A spectral hole burning study of BaFCl 0.5Br 0.5:Sm 2+

Abstract

Investigations of parameters for two-photon hole burning (single colour and photon-gated) and hole erasing in the three 4f 6 7F 0- 5D j electronic transitions in BaFCl 0.5Br 0.5:Sm 2+ are presented. This material is of particular interest as it has unusually large inhomogeneous zero-phonon line widths allowing holes to be burnt at relatively high temperatures. For the transition to the 5D 0 excited state, only photon-gated holes could be burnt whereas gating light-enhanced single-colour hole burning in the 5D 1 transition by a factor of about five. Gating light did not significantly increase the hole burning rate for the 5D 2 transition but did increase the resistance of the holes to erasing by irradiation from the gating beam alone. Such erasing during the burning process decreases the effective gating ratios for all transitions. The hole width burning power dependence was investigated, the minimum hole width at 1.8 K being 14 MHz.

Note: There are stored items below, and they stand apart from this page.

Relaxed structures: InGa2N3

In InGa2N3, one Ga atom in 12 (site 2 of 2) was replaced by Mg, Al or Sn. All runs used one cell of 36 atoms, in which the atoms and the lattice relaxed.

Mg substituting for Ga (site 2 of 2) in InGa2N3 (P63mc), 1 in 12, relaxed in r2SCAN (VASP):
{"group": "P31m", "cell": {"a": 5.727, "c": 16.293}, "sites": [["Ga", "1a", 0, 0, 0.163], ["Ga", "2b", "1/3", "2/3", 0.1615], ["Ga", "2b", "1/3", "2/3", 0.5043], ["Ga", "3c", 0, 0.668, 0.005], ["Ga", "3c", 0, 0.6691, 0.6617], ["In", "1a", 0, 0, 0.8321], ["In", "2b", "1/3", "2/3", 0.8348], ["In", "3c", 0, 0.6639, 0.3356], ["Mg", "1a", 0, 0, 0.5043], ["N", "1a", 0, 0, 0.2817], ["N", "1a", 0, 0, 0.6304], ["N", "1a", 0, 0, 0.9666], ["N", "2b", "1/3", "2/3", 0.2793], ["N", "2b", "1/3", "2/3", 0.6256], ["N", "2b", "1/3", "2/3", 0.9682], ["N", "3c", 0, 0.6492, 0.466], ["N", "3c", 0, 0.6641, 0.7818], ["N", "3c", 0, 0.6677, 0.1247]]}

Mg substituting for Ga (site 2 of 2) in InGa2N3 (P63mc), 1 in 12, relaxed in PBEsol (Quantum ESPRESSO):
{"group": "P31m", "cell": {"a": 5.714, "c": 16.276}, "sites": [["Ga", "1a", 0, 0, 0.1629], ["Ga", "2b", "1/3", "2/3", 0.1615], ["Ga", "2b", "1/3", "2/3", 0.5042], ["Ga", "3c", 0, 0.6678, 0.005], ["Ga", "3c", 0, 0.6689, 0.6617], ["In", "1a", 0, 0, 0.8326], ["In", "2b", "1/3", "2/3", 0.8351], ["In", "3c", 0, 0.6638, 0.3357], ["Mg", "1a", 0, 0, 0.5041], ["N", "1a", 0, 0, 0.2816], ["N", "1a", 0, 0, 0.6306], ["N", "1a", 0, 0, 0.9667], ["N", "2b", "1/3", "2/3", 0.2792], ["N", "2b", "1/3", "2/3", 0.6255], ["N", "2b", "1/3", "2/3", 0.9684], ["N", "3c", 0, 0.6483, 0.4659], ["N", "3c", 0, 0.664, 0.7817], ["N", "3c", 0, 0.6677, 0.1247]]}

Al substituting for Ga (site 2 of 2) in InGa2N3 (P63mc), 1 in 12, relaxed in r2SCAN (VASP):
{"group": "P31m", "cell": {"a": 5.711, "c": 16.226}, "sites": [["Al", "1a", 0, 0, 0.5053], ["Ga", "1a", 0, 0, 0.1624], ["Ga", "2b", "1/3", "2/3", 0.163], ["Ga", "2b", "1/3", "2/3", 0.5051], ["Ga", "3c", 0, 0.6661, 0.0052], ["Ga", "3c", 0, 0.6685, 0.6616], ["In", "1a", 0, 0, 0.8339], ["In", "2b", "1/3", "2/3", 0.8329], ["In", "3c", 0, 0.6677, 0.3345], ["N", "1a", 0, 0, 0.2808], ["N", "1a", 0, 0, 0.6218], ["N", "1a", 0, 0, 0.9679], ["N", "2b", "1/3", "2/3", 0.2819], ["N", "2b", "1/3", "2/3", 0.625], ["N", "2b", "1/3", "2/3", 0.9673], ["N", "3c", 0, 0.6662, 0.1253], ["N", "3c", 0, 0.6676, 0.7803], ["N", "3c", 0, 0.6758, 0.469]]}

Al substituting for Ga (site 2 of 2) in InGa2N3 (P63mc), 1 in 12, relaxed in PBEsol (Quantum ESPRESSO):
{"group": "P31m", "cell": {"a": 5.699, "c": 16.203}, "sites": [["Al", "1a", 0, 0, 0.5051], ["Ga", "1a", 0, 0, 0.1622], ["Ga", "2b", "1/3", "2/3", 0.1628], ["Ga", "2b", "1/3", "2/3", 0.505], ["Ga", "3c", 0, 0.6663, 0.0051], ["Ga", "3c", 0, 0.6681, 0.6616], ["In", "1a", 0, 0, 0.8341], ["In", "2b", "1/3", "2/3", 0.8334], ["In", "3c", 0, 0.6676, 0.3347], ["N", "1a", 0, 0, 0.2807], ["N", "1a", 0, 0, 0.6222], ["N", "1a", 0, 0, 0.9679], ["N", "2b", "1/3", "2/3", 0.2817], ["N", "2b", "1/3", "2/3", 0.6249], ["N", "2b", "1/3", "2/3", 0.9674], ["N", "3c", 0, 0.6663, 0.1253], ["N", "3c", 0, 0.6674, 0.7803], ["N", "3c", 0, 0.6747, 0.4689]]}

Sn substituting for Ga (site 2 of 2) in InGa2N3 (P63mc), 1 in 12, relaxed in r2SCAN (VASP):
{"group": "P31m", "cell": {"a": 5.765, "c": 16.385}, "sites": [["Ga", "1a", 0, 0, 0.1611], ["Ga", "2b", "1/3", "2/3", 0.1601], ["Ga", "2b", "1/3", "2/3", 0.5066], ["Ga", "3c", 0, 0.6615, 0.6663], ["Ga", "3c", 0, 0.6675, 0.005], ["In", "1a", 0, 0, 0.8344], ["In", "2b", "1/3", "2/3", 0.836], ["In", "3c", 0, 0.6639, 0.3296], ["N", "1a", 0, 0, 0.28], ["N", "1a", 0, 0, 0.6309], ["N", "1a", 0, 0, 0.9675], ["N", "2b", "1/3", "2/3", 0.2781], ["N", "2b", "1/3", "2/3", 0.6265], ["N", "2b", "1/3", "2/3", 0.9685], ["N", "3c", 0, 0.6478, 0.4656], ["N", "3c", 0, 0.6653, 0.7831], ["N", "3c", 0, 0.6673, 0.1242], ["Sn", "1a", 0, 0, 0.5031]]}

Sn substituting for Ga (site 2 of 2) in InGa2N3 (P63mc), 1 in 12, relaxed in PBEsol (Quantum ESPRESSO):
{"group": "P31m", "cell": {"a": 5.752, "c": 16.359}, "sites": [["Ga", "1a", 0, 0, 0.161], ["Ga", "2b", "1/3", "2/3", 0.1599], ["Ga", "2b", "1/3", "2/3", 0.5065], ["Ga", "3c", 0, 0.6614, 0.6663], ["Ga", "3c", 0, 0.6674, 0.0049], ["In", "1a", 0, 0, 0.8347], ["In", "2b", "1/3", "2/3", 0.8363], ["In", "3c", 0, 0.6638, 0.3298], ["N", "1a", 0, 0, 0.28], ["N", "1a", 0, 0, 0.6313], ["N", "1a", 0, 0, 0.9676], ["N", "2b", "1/3", "2/3", 0.2779], ["N", "2b", "1/3", "2/3", 0.6265], ["N", "2b", "1/3", "2/3", 0.9687], ["N", "3c", 0, 0.6466, 0.4653], ["N", "3c", 0, 0.6652, 0.7831], ["N", "3c", 0, 0.6674, 0.1242], ["Sn", "1a", 0, 0, 0.503]]}

Relaxed structures: Pmc21 ScAlN2(010) [wurtzite (10-10)] on I4/mmm Ca4P2O(001)

4 cells of ScAlN2(010) on 3 of Ca4P2O(001), with [100] along [1-10]; the film is strained by −3.6% and −4.6% in the plane and +4.0% along its normal. The learned potential PET-MAD placed the film on the substrate, for up to three pairs of terminations. DFT then relaxed up to 6 Å on each side of the interface, with the rest of the substrate held and the rest of the film rigid, and the same atoms of each slab alone.

The interface (32 Al, 36 Ca, 64 N, 9 O, 18 P and 32 Sc atoms), relaxed in r2SCAN+rVV10:
191
Lattice="4.4829 4.4829 0 -8.9659 4.4829 0 0 0 57.6" pbc="T T F"
Ca 0.002 0.005 6.62
Ca -4.48 4.488 6.62
Ca 0.002 4.488 6.62
P -2.247 2.239 7.069
P 2.236 2.239 7.069
P -2.247 6.722 7.069
Ca -0.003 2.241 9.133
Ca -6.727 4.482 9.13
O -4.484 4.481 9.089
Ca -2.244 4.482 9.13
O -0.001 4.481 9.089
Ca 2.239 4.482 9.13
O 4.482 4.481 9.089
Ca -4.486 6.724 9.133
Ca -0.003 6.724 9.133
P -2.241 2.241 11.19
P 2.242 2.242 11.19
P -2.242 6.724 11.19
Ca 0 0 11.749
Ca -4.483 4.483 11.749
Ca 0 4.483 11.749
Ca -2.241 2.241 14.053
Ca 2.242 2.242 14.053
Ca -2.242 6.724 14.053
P 0 0 14.612
P -4.483 4.483 14.612
P 0 4.483 14.612
Ca -4.483 2.241 16.653
O -2.241 2.241 16.653
Ca 0 2.241 16.653
O 2.242 2.242 16.653
Ca -6.724 4.483 16.653
Ca -2.241 4.483 16.653
Ca 2.241 4.483 16.653
Ca -4.483 6.724 16.653
O -2.242 6.724 16.653
P 0 0 18.694
P -4.483 4.483 18.694
P 0 4.483 18.694
Ca -2.241 2.241 19.253
Ca 2.242 2.242 19.253
Ca -2.242 6.724 19.253
Ca 0 0 21.557
Ca -4.483 4.483 21.557
Ca 0 4.483 21.557
P -2.241 2.241 22.116
P 2.242 2.242 22.116
P -2.242 6.724 22.116
O -0.019 0.018 24.038
Ca -4.467 2.245 23.968
Ca -2.246 4.467 23.968
O -4.445 4.444 24.11
O -0.05 4.532 24.066
Ca 0.046 2.259 24.218
Ca 2.222 4.435 24.218
Ca -6.726 4.524 24.223
Ca -4.527 6.725 24.222
P -6.692 6.69 26.144
P -2.084 2.081 26.248
P -2.565 7.044 26.345
Ca -0.108 0.104 26.782
Ca -3.918 3.911 26.944
Ca -0.752 5.227 26.957
Sc -6.504 4.179 28.74
Sc -4.19 6.495 28.739
Sc -0.721 2.843 28.799
N -2.226 4.46 28.78
Sc 1.632 5.192 28.799
N 0.013 6.698 28.78
N 0.979 1.127 28.93
N 3.345 3.494 28.931
Al 1.97 2.502 29.816
Al -3.614 3.603 29.832
Al -1.403 5.875 29.815
N 0.622 3.85 29.933
N -4.974 4.964 29.862
Al -0.275 0.265 29.994
N -2.748 7.22 29.972
N -1.625 1.615 30.071
N -3.333 3.321 31.638
N -1.072 5.543 31.614
N -6.655 6.643 31.617
Al 0.26 4.212 31.727
Al -5.317 5.306 31.7
N -4.403 8.875 31.731
Al -2.003 1.992 31.81
Al -3.076 7.548 31.763
N -6.217 3.98 32.847
N -3.992 6.206 32.847
Sc 0.955 1.301 32.91
Sc -4.681 2.417 32.896
N -0.633 2.875 32.86
Sc 3.171 3.517 32.91
Sc -2.429 4.669 32.896
N 1.596 5.104 32.86
Sc -1.886 1.873 34.707
Sc 0.355 4.114 34.707
Sc -5.248 5.235 34.707
Sc -3.007 7.477 34.707
N -0.048 0.037 34.761
N 2.193 2.279 34.761
N -3.41 3.399 34.761
N -1.169 5.641 34.761
Al 0.841 1.386 35.774
Al -4.763 2.506 35.774
Al 3.082 3.627 35.774
Al -2.521 4.748 35.774
N -0.491 2.718 35.906
N -6.095 3.839 35.906
N 1.75 4.96 35.906
N -3.853 6.081 35.906
N -2.171 4.403 37.564
N -7.774 5.524 37.564
N 0.071 6.644 37.564
N -5.533 7.765 37.564
Al -0.839 3.068 37.697
Al -6.442 4.189 37.697
Al 1.403 5.31 37.697
Al -4.201 6.43 37.697
N -1.73 1.723 38.711
N 0.511 3.964 38.711
N -5.092 5.085 38.711
N -2.851 7.327 38.711
Sc -0.202 0.192 38.764
Sc 2.039 2.434 38.764
Sc -3.564 3.554 38.764
Sc -1.323 5.796 38.764
N -0.048 0.037 40.914
Sc -1.886 1.873 40.86
N 2.193 2.279 40.914
N -3.41 3.399 40.914
Sc 0.355 4.114 40.86
Sc -5.248 5.235 40.86
N -1.169 5.641 40.914
Sc -3.007 7.477 40.86
Al 0.841 1.386 41.927
Al -4.763 2.506 41.927
Al 3.082 3.627 41.927
Al -2.521 4.748 41.927
N -0.491 2.718 42.059
N -6.095 3.839 42.059
N 1.75 4.96 42.059
N -3.853 6.081 42.059
N -2.171 4.403 43.717
N -7.774 5.524 43.717
N 0.071 6.644 43.717
N -5.533 7.765 43.717
Al -0.839 3.068 43.85
Al -6.442 4.189 43.85
Al 1.403 5.31 43.85
Al -4.201 6.43 43.85
Sc -0.202 0.192 44.916
N -1.73 1.723 44.863
Sc 2.039 2.434 44.916
Sc -3.564 3.554 44.916
N 0.511 3.964 44.863
N -5.092 5.085 44.863
Sc -1.323 5.796 44.916
N -2.851 7.327 44.863
Sc -1.889 1.869 47.004
Sc 0.353 4.11 47.004
Sc -5.251 5.231 47.004
Sc -3.009 7.473 47.004
N -0.054 0.034 47.054
N 2.187 2.276 47.054
N -3.416 3.396 47.054
N -1.175 5.638 47.054
Al 0.832 1.389 48.052
Al -4.772 2.509 48.052
Al 3.073 3.63 48.052
Al -2.53 4.751 48.052
N -0.499 2.719 48.192
N -6.102 3.839 48.192
N 1.743 4.96 48.192
N -3.861 6.081 48.192
N -2.174 4.394 49.852
N -7.777 5.514 49.852
N 0.068 6.635 49.852
N -5.536 7.756 49.852
Al -0.809 3.028 50.023
Al -6.412 4.149 50.023
Al 1.433 5.269 50.023
Al -4.171 6.39 50.023
Sc -0.208 0.186 50.997
N -1.694 1.671 50.976
Sc 2.033 2.427 50.997
Sc -3.571 3.548 50.997
N 0.548 3.912 50.976
N -5.056 5.033 50.976
Sc -1.329 5.789 50.997
N -2.814 7.274 50.976

The strained slab of Pmc21 ScAlN2(010) [wurtzite (10-10)] alone (32 Al, 64 N and 32 Sc atoms), relaxed in r2SCAN+rVV10:
128
Lattice="4.4829 4.4829 0 -8.9659 4.4829 0 0 0 35.84" pbc="T T F"
Sc -0.808 3.033 6.843
Sc -6.412 4.154 6.843
Sc 1.434 5.274 6.843
Sc -4.17 6.395 6.843
N 1.091 1.134 6.873
N 3.332 3.375 6.873
N -2.271 4.496 6.873
N -0.03 6.737 6.873
Al -0.279 0.262 7.824
Al 1.962 2.504 7.824
Al -3.641 3.624 7.824
Al -1.4 5.866 7.824
N -1.642 1.625 7.985
N 0.599 3.866 7.985
N -5.004 4.987 7.985
N -2.763 7.229 7.985
N -3.333 3.317 9.643
N -1.092 5.559 9.643
N -6.695 6.679 9.643
N -4.454 8.921 9.643
Al -2.003 1.987 9.773
Al 0.238 4.229 9.773
Al -5.366 5.349 9.773
Al -3.124 7.591 9.773
Sc 0.91 1.315 10.899
Sc -4.694 2.436 10.899
N -0.658 2.883 10.862
Sc 3.151 3.557 10.899
N -6.261 4.004 10.862
Sc -2.452 4.677 10.899
N 1.584 5.125 10.862
N -4.02 6.245 10.862
Sc -1.909 1.894 12.716
Sc 0.333 4.135 12.716
Sc -5.271 5.256 12.716
Sc -3.029 7.497 12.716
N -0.071 0.058 12.77
N 2.171 2.3 12.77
N -3.433 3.42 12.77
N -1.191 5.662 12.77
Al 0.818 1.406 13.783
Al -4.785 2.527 13.783
Al 3.06 3.648 13.783
Al -2.544 4.769 13.783
N -0.513 2.739 13.915
N -6.117 3.86 13.915
N 1.728 4.981 13.915
N -3.876 6.101 13.915
N -2.193 4.424 15.573
N -7.797 5.544 15.573
N 0.048 6.665 15.573
N -5.555 7.786 15.573
Al -0.861 3.089 15.706
Al -6.465 4.21 15.706
Al 1.38 5.33 15.706
Al -4.223 6.451 15.706
N -1.752 1.744 16.719
N 0.489 3.985 16.719
N -5.114 5.106 16.719
N -2.873 7.347 16.719
Sc -0.224 0.213 16.773
Sc 2.017 2.454 16.773
Sc -3.586 3.575 16.773
Sc -1.345 5.817 16.773
N -0.071 0.058 18.923
Sc -1.909 1.894 18.869
N 2.171 2.3 18.923
N -3.433 3.42 18.923
Sc 0.333 4.135 18.869
Sc -5.271 5.256 18.869
N -1.191 5.662 18.923
Sc -3.029 7.497 18.869
Al 0.818 1.406 19.935
Al -4.785 2.527 19.935
Al 3.06 3.648 19.935
Al -2.544 4.769 19.935
N -0.513 2.739 20.067
N -6.117 3.86 20.067
N 1.728 4.981 20.067
N -3.876 6.101 20.067
N -2.193 4.424 21.726
N -7.797 5.544 21.726
N 0.048 6.665 21.726
N -5.555 7.786 21.726
Al -0.861 3.089 21.858
Al -6.465 4.21 21.858
Al 1.38 5.33 21.858
Al -4.223 6.451 21.858
Sc -0.224 0.213 22.925
N -1.752 1.744 22.872
Sc 2.017 2.454 22.925
Sc -3.586 3.575 22.925
N 0.489 3.985 22.872
N -5.114 5.106 22.872
Sc -1.345 5.817 22.925
N -2.873 7.347 22.872
Sc -1.911 1.89 25.013
Sc 0.331 4.131 25.013
Sc -5.273 5.252 25.013
Sc -3.032 7.493 25.013
N -0.076 0.055 25.063
N 2.165 2.296 25.063
N -3.439 3.417 25.063
N -1.197 5.659 25.063
Al 0.81 1.41 26.061
Al -4.794 2.53 26.061
Al 3.051 3.651 26.061
Al -2.553 4.772 26.061
N -0.521 2.739 26.2
N -6.125 3.86 26.2
N 1.72 4.981 26.2
N -3.883 6.102 26.2
N -2.196 4.414 27.86
N -7.8 5.535 27.86
N 0.045 6.656 27.86
N -5.558 7.777 27.86
Al -0.831 3.049 28.032
Al -6.435 4.169 28.032
Al 1.41 5.29 28.032
Al -4.194 6.411 28.032
Sc -0.231 0.207 29.006
N -1.716 1.692 28.985
Sc 2.011 2.448 29.006
Sc -3.593 3.569 29.006
N 0.525 3.933 28.985
N -5.078 5.054 28.985
Sc -1.351 5.81 29.006
N -2.837 7.295 28.985

Relaxed structures: Ga7AlSb8

In Ga7AlSb8, one Ga atom in 14 (site 3 of 4) was replaced by Si, Zn or Ge. All runs used one cell of 32 atoms, in which the atoms and the lattice relaxed.

Ga7AlSb8 (Amm2), relaxed in r2SCAN:
{"group": "Amm2", "cell": {"a": 8.734, "b": 8.734, "c": 12.138}, "sites": [["Al", "2a", 0, 0, 0.9999], ["Ga", "2a", 0, 0, 0.4999], ["Ga", "2b", 0.5, 0, 0.0001], ["Ga", "2b", 0.5, 0, 0.5001], ["Ga", "8f", 0.2506, 0.2498, 0.25], ["Sb", "4c", 0.25, 0, 0.6251], ["Sb", "4c", 0.2511, 0, 0.1251], ["Sb", "4d", 0, 0.249, 0.3745], ["Sb", "4e", 0.5, 0.2498, 0.8753]]}

Ga7AlSb8 (Amm2), relaxed in PBEsol:
{"group": "Amm2", "cell": {"a": 8.72, "b": 8.725, "c": 12.047}, "sites": [["Al", "2a", 0, 0, 0.9998], ["Ga", "2a", 0, 0, 0.5], ["Ga", "2b", 0.5, 0, 0.5001], ["Ga", "2b", 0.5, 0, 0], ["Ga", "8f", 0.2506, 0.2498, 0.25], ["Sb", "4c", 0.25, 0, 0.6251], ["Sb", "4c", 0.2513, 0, 0.1252], ["Sb", "4d", 0, 0.2489, 0.3744], ["Sb", "4e", 0.5, 0.2497, 0.8754]]}

Si substituting for Ga (site 3 of 4) in Ga7AlSb8 (Amm2), 1 in 14, relaxed in r2SCAN:
32
Lattice="0 -8.7646 0 8.7705 0 0 0 0 12.1554" pbc="T T T"
Ga 0 -4.382 0
Ga 4.385 -4.382 0.051
Sb 2.184 -4.382 1.52
Sb 6.586 -4.382 1.52
Sb 2.22 0 1.506
Sb 6.551 0 1.506
Ga 2.216 -6.56 3.044
Ga 6.555 -6.56 3.044
Ga 2.216 -2.205 3.044
Ga 6.555 -2.205 3.044
Sb 0 -6.594 4.536
Sb 0 -2.17 4.536
Sb 4.385 -6.57 4.576
Sb 4.385 -2.194 4.576
Al 0 -4.382 6.073
Ga 4.385 -4.382 6.088
Ga 0 0 6.069
Ga 4.385 0 6.083
Sb 2.212 -4.382 7.614
Sb 6.559 -4.382 7.614
Sb 2.188 0 7.583
Sb 6.582 0 7.583
Ga 2.183 -6.593 9.113
Ga 6.587 -6.593 9.113
Ga 2.183 -2.172 9.113
Ga 6.587 -2.172 9.113
Sb 0 -6.557 10.63
Sb 0 -2.207 10.63
Sb 4.385 -6.587 10.652
Sb 4.385 -2.178 10.652
Al 0 0 12.11
Si 4.385 0 12.151

Si substituting for Ga (site 3 of 4) in Ga7AlSb8 (Amm2), 1 in 14, relaxed in PBEsol:
32
Lattice="0 -8.7509 0 8.755 0 0 0 0 12.0614" pbc="T T T"
Ga 0 -4.375 0.001
Ga 4.377 -4.375 0.05
Sb 2.18 -4.375 1.508
Sb 6.574 -4.375 1.508
Sb 2.218 0 1.496
Sb 6.537 0 1.496
Ga 2.214 -6.55 3.02
Ga 6.541 -6.55 3.02
Ga 2.214 -2.201 3.02
Ga 6.541 -2.201 3.02
Sb 0 -6.586 4.497
Sb 4.377 -6.559 4.543
Sb 0 -2.165 4.497
Sb 4.377 -2.192 4.543
Al 0 -4.375 6.026
Ga 4.377 -4.375 6.042
Ga 0 0 6.021
Ga 4.377 0 6.036
Sb 2.184 0 7.523
Sb 6.571 0 7.523
Sb 2.21 -4.375 7.557
Sb 6.545 -4.375 7.557
Ga 2.179 -6.583 9.043
Ga 6.576 -6.583 9.043
Ga 2.179 -2.168 9.043
Ga 6.576 -2.168 9.043
Sb 0 -6.545 10.548
Sb 0 -2.206 10.548
Sb 4.377 -6.576 10.569
Sb 4.377 -2.175 10.569
Al 0 0 12.017
Si 4.377 0 12.056

Zn substituting for Ga (site 3 of 4) in Ga7AlSb8 (Amm2), 1 in 14, relaxed in r2SCAN:
32
Lattice="0 -8.6958 0 8.7257 0 0 0 0 12.1573" pbc="T T T"
Al 0 0 0.04
Zn 4.363 0 0.019
Sb 2.188 -4.348 1.516
Sb 6.538 -4.348 1.516
Sb 2.218 0 1.495
Sb 6.508 0 1.495
Ga 2.174 -6.547 3.029
Ga 6.552 -6.547 3.029
Ga 2.174 -2.149 3.029
Ga 6.552 -2.149 3.029
Sb 4.363 -6.523 4.544
Sb 4.363 -2.173 4.544
Sb 0 -6.528 4.556
Sb 0 -2.168 4.556
Al 0 -4.348 6.077
Ga 4.363 -4.348 6.078
Ga 0 0 6.082
Ga 4.363 0 6.087
Sb 2.19 -4.348 7.591
Sb 6.536 -4.348 7.591
Sb 2.182 0 7.608
Sb 6.544 0 7.608
Ga 2.206 -6.508 9.135
Ga 6.52 -6.508 9.135
Ga 2.206 -2.188 9.135
Ga 6.52 -2.188 9.135
Sb 0 -6.522 10.631
Sb 0 -2.174 10.631
Sb 4.363 -6.554 10.655
Sb 4.363 -2.142 10.655
Ga 4.363 -4.348 12.13
Ga 0 -4.348 12.154

Zn substituting for Ga (site 3 of 4) in Ga7AlSb8 (Amm2), 1 in 14, relaxed in PBEsol:
32
Lattice="0 -8.6775 0 8.7042 0 0 0 0 12.0708" pbc="T T T"
Al 0 0 0.039
Zn 4.352 0 0.015
Sb 2.183 -4.339 1.506
Sb 6.521 -4.339 1.506
Sb 2.22 0 1.481
Sb 6.485 0 1.481
Ga 2.168 -6.533 3.005
Ga 6.536 -6.533 3.005
Ga 2.168 -2.145 3.005
Ga 6.536 -2.145 3.005
Sb 0 -6.516 4.523
Sb 4.352 -6.509 4.511
Sb 0 -2.162 4.523
Sb 4.352 -2.169 4.511
Al 0 -4.339 6.034
Ga 4.352 -4.339 6.033
Ga 0 0 6.041
Ga 4.352 0 6.043
Sb 2.187 -4.339 7.539
Sb 6.517 -4.339 7.539
Sb 2.177 0 7.556
Sb 6.527 0 7.556
Ga 2.202 -6.495 9.071
Ga 6.502 -6.495 9.071
Ga 2.202 -2.183 9.071
Ga 6.502 -2.183 9.071
Sb 0 -6.507 10.554
Sb 4.352 -6.546 10.587
Sb 0 -2.171 10.554
Sb 4.352 -2.131 10.587
Ga 4.352 -4.339 12.041
Ga 0 -4.339 12.069

Ge substituting for Ga (site 3 of 4) in Ga7AlSb8 (Amm2), 1 in 14, relaxed in r2SCAN:
32
Lattice="0 -8.8181 0 8.7449 0 0 0 0 12.1632" pbc="T T T"
Ga 4.372 -4.409 0.038
Sb 2.179 -4.409 1.529
Sb 6.566 -4.409 1.529
Sb 2.184 0 1.547
Sb 6.561 0 1.547
Ga 2.2 -6.599 3.048
Ga 6.545 -6.599 3.048
Ga 2.2 -2.219 3.048
Ga 6.545 -2.219 3.048
Sb 0 -6.635 4.558
Sb 4.372 -6.611 4.58
Sb 0 -2.183 4.558
Sb 4.372 -2.207 4.58
Al 0 -4.409 6.057
Ga 4.372 -4.409 6.084
Ga 0 0 6.083
Ga 4.372 0 6.082
Sb 2.194 -4.409 7.605
Sb 6.551 -4.409 7.605
Sb 2.188 0 7.604
Sb 6.557 0 7.604
Ga 2.177 -6.617 9.107
Ga 6.568 -6.617 9.107
Ga 2.177 -2.201 9.107
Ga 6.568 -2.201 9.107
Sb 0 -6.599 10.642
Sb 4.372 -6.563 10.632
Sb 4.372 -2.255 10.632
Sb 0 -2.219 10.642
Al 0 0 12.129
Ge 4.372 0 12.129
Ga 0 -4.409 12.16

Ge substituting for Ga (site 3 of 4) in Ga7AlSb8 (Amm2), 1 in 14, relaxed in PBEsol:
32
Lattice="0 -8.8049 0 8.7314 0 0 0 0 12.0662" pbc="T T T"
Ga 4.366 -4.402 0.041
Sb 2.173 -4.402 1.518
Sb 6.558 -4.402 1.518
Sb 2.183 0 1.537
Sb 6.548 0 1.537
Ga 2.198 -6.589 3.023
Ga 6.534 -6.589 3.023
Ga 2.198 -2.216 3.023
Ga 6.534 -2.216 3.023
Sb 0 -6.629 4.519
Sb 4.366 -6.6 4.546
Sb 0 -2.176 4.519
Sb 4.366 -2.204 4.546
Al 0 -4.402 6.004
Ga 4.366 -4.402 6.036
Ga 0 0 6.037
Ga 4.366 0 6.032
Sb 2.191 -4.402 7.546
Sb 6.54 -4.402 7.546
Sb 2.185 0 7.543
Sb 6.547 0 7.543
Ga 2.174 -6.608 9.033
Ga 6.558 -6.608 9.033
Ga 2.174 -2.197 9.033
Ga 6.558 -2.197 9.033
Sb 4.366 -6.551 10.546
Sb 4.366 -2.254 10.546
Sb 0 -6.587 10.556
Sb 0 -2.217 10.556
Al 0 0 12.034
Ge 4.366 0 12.028
Ga 0 -4.402 12.062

The temperature dependence of the 5D 2 hole width was investigated between 1.8 and 90 K, suggesting two regions. Below about 20 K the hole width dependence was found to be T 1.3 whilst above 20 K it was found to be T 2.9. A similar temperature dependence was found for the widths of holes burnt in the other two transitions in the high-temperature regime but the holes were generally broader below 20 K. This was attributed to the requirement of higher burn and read power densities. Holes could be burnt at temperatures up to 133 K and could be cycled from 1.8 K to room temperature, becoming much shallower in the process.